The Benefits of Being Unemployed
Views like that can be the norm on a Monday afternoon. :-)
After this past week, I’m no longer at Mashery. I worked with some great and unbelievably talented people there, but it was time to move on. I don’t have anything particular lined up just yet, but I’ve got a few things in the works. If you know of anyone needing a crack PHP guy, leave me a comment.
Right now, I would love to find a company (or just person if someone’s got the money and a love of open source) that’s interested in seeing how far a rapid application development framework like Pipes can be pushed in the PHP community. This past weekend I got v0.1 of it out and I’m really pushing to get v0.2 out soon as that’ll have most of the major pieces I need in my development work: code generation, AJAX, relationship handling, and some basic user authentication.

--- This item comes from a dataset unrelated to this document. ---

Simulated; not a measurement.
{"formula": "Hf2FeAl", "space_group": "P4/mmm", "property": "Bader charges", "method": {"name": "r²SCAN, with Bader's analysis of the density", "program": "our DFT code", "known_error": "In our tests on over 100 crystals, our DFT code's and VASP's mean charges of an element differed by 0.01 e in the median, and by about 0.3 e at most, in perchlorates, where our DFT code's match a calculation with all the electrons."}, "notes": ["A Bader charge is not an oxidation state: in a salt it's usually smaller, and in an alloy it also counts how the atoms share the space.", "Our own script averages the atoms' charges, and gives any maximum of the density on a bond between two like atoms of a non-metal or metalloid to those atoms.", "Electrons between the atoms, as in an electride, count as an atom's unless the density has a maximum there.", "The values leave out spin–orbit coupling.", "The remaining notes are on the crystal's structure and ground state.", "r²SCAN puts the magnetic metals Cr, Fe and Co too low in energy beside many of their compounds, so one that has been made can seem unstable, most of all where that element is among its competing phases.", "r²SCAN can give a metal moments that are too large, or that the real one lacks, and can choose the wrong order."], "structure": {"cell": {"a": 3.255, "c": 6.547}, "sites": [["Hf", "2g", 0, 0, 0.229], ["Fe", "1c", 0.5, 0.5, 0], ["Al", "1d", 0.5, 0.5, 0.5]], "relaxed_in": "r²SCAN", "starting_structure": "a calculated one from the Alexandria database"}, "values": {"mean_charges_e": {"Hf": 1.03, "Fe": -1.2, "Al": -0.87}, "mean_basin_volumes_Å3": {"Hf": 15.9, "Fe": 17.5, "Al": 20.0}}, "ground_state": {"method": "r²SCAN", "program": "our DFT code", "energy_above_hull_meV_per_atom": 88, "magnetic_order": "antiferromagnetic"}, "run_times": {"this_property": ["Our DFT code, r²SCAN single point with Bader charges (8 atoms, 1,536 k-points, spin-polarised): 24 s on 16 vCPUs (Intel Xeon)."]}}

Another thing that’s been floating around in the back of my head is a web-based cycling training tool. There’s several really good tools that are all PC based, and then there’s tools like MotionBased that are great for casual tracking and some bling, but nothing that’s a powerful training tool. There’s some great opportunities there as training in its most basic form is pretty straight forward: apply these rules for managing how you’re going to ride today based on what your goals and timelines are for the rest of the season. It seems like that knowledge could distilled with some very basic algorithms to provide rudimentary instructions to people who want to “train”, but don’t want to have a super rigid schedule. It could also be taken to the next level with some of the power stuff that Dave’s been working on to give you a “do this today for this long and this hard” kind of instructions for those wanting something more complex.
Anyhow… That’s where I’m at. My legs are completely dead now though. Monday’s ride was preceded by a morning at the gyms doing leg weights. Yeah, real smart, eh? 45 minutes of some pretty intense leg weights followed by two and a half hours that was practically straight up for the first hour and a half.